> PROBLEM STATEMENT
Please output exactly the part of the records below that opens with the line containing "crystal & symmetry" and closes with the line containing "InGaP₂ & P4̄m2", both lines included, and nothing else.

> TASK INPUT
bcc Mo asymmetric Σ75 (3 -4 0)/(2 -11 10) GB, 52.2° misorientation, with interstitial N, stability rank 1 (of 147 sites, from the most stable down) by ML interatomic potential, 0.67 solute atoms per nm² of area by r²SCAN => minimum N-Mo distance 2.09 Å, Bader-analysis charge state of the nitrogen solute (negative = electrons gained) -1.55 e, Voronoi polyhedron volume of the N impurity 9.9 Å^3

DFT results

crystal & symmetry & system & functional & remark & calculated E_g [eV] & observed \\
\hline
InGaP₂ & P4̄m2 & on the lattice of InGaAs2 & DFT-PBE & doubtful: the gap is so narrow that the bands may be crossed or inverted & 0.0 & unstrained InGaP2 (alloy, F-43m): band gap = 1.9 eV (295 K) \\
* * *
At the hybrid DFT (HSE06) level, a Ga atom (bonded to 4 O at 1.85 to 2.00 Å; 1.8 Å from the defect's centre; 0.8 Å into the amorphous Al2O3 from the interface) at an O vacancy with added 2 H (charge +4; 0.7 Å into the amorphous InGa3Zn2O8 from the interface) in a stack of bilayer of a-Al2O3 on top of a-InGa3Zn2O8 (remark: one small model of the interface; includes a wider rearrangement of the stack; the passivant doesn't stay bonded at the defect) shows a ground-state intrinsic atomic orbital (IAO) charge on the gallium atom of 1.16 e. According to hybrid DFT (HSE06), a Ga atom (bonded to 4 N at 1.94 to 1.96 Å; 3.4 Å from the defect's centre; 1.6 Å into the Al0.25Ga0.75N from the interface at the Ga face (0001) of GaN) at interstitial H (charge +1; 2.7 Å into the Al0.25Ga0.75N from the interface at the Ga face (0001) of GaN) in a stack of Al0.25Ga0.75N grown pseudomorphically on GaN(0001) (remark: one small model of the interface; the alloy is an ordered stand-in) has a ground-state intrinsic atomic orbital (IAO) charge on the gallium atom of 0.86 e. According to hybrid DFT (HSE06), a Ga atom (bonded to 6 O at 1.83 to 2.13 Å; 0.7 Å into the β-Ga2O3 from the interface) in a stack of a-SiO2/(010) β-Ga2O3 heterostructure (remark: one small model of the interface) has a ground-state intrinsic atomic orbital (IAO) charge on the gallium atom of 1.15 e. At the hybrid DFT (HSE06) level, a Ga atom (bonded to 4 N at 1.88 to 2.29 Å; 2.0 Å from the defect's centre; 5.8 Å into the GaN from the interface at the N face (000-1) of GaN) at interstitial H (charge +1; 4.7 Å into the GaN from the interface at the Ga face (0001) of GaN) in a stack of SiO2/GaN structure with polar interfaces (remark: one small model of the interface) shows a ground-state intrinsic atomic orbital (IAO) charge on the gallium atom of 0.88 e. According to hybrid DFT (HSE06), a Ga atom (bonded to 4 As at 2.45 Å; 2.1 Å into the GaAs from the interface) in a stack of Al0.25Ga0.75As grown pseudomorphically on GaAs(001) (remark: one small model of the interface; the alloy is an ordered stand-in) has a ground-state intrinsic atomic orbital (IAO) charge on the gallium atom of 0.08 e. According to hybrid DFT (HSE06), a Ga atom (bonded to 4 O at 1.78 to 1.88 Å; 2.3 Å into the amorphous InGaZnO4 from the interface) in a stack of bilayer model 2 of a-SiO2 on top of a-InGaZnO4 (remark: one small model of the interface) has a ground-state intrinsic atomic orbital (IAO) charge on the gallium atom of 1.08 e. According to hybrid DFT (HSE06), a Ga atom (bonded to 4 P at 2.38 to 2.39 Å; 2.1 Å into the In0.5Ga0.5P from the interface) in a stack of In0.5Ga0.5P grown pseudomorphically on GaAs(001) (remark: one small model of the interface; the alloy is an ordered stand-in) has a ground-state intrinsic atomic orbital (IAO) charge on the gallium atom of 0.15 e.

> COMPLETED TASK
crystal & symmetry & system & functional & remark & calculated E_g [eV] & observed \\
\hline
InGaP₂ & P4̄m2 & on the lattice of InGaAs2 & DFT-PBE & doubtful: the gap is so narrow that the bands may be crossed or inverted & 0.0 & unstrained InGaP2 (alloy, F-43m): band gap = 1.9 eV (295 K) \\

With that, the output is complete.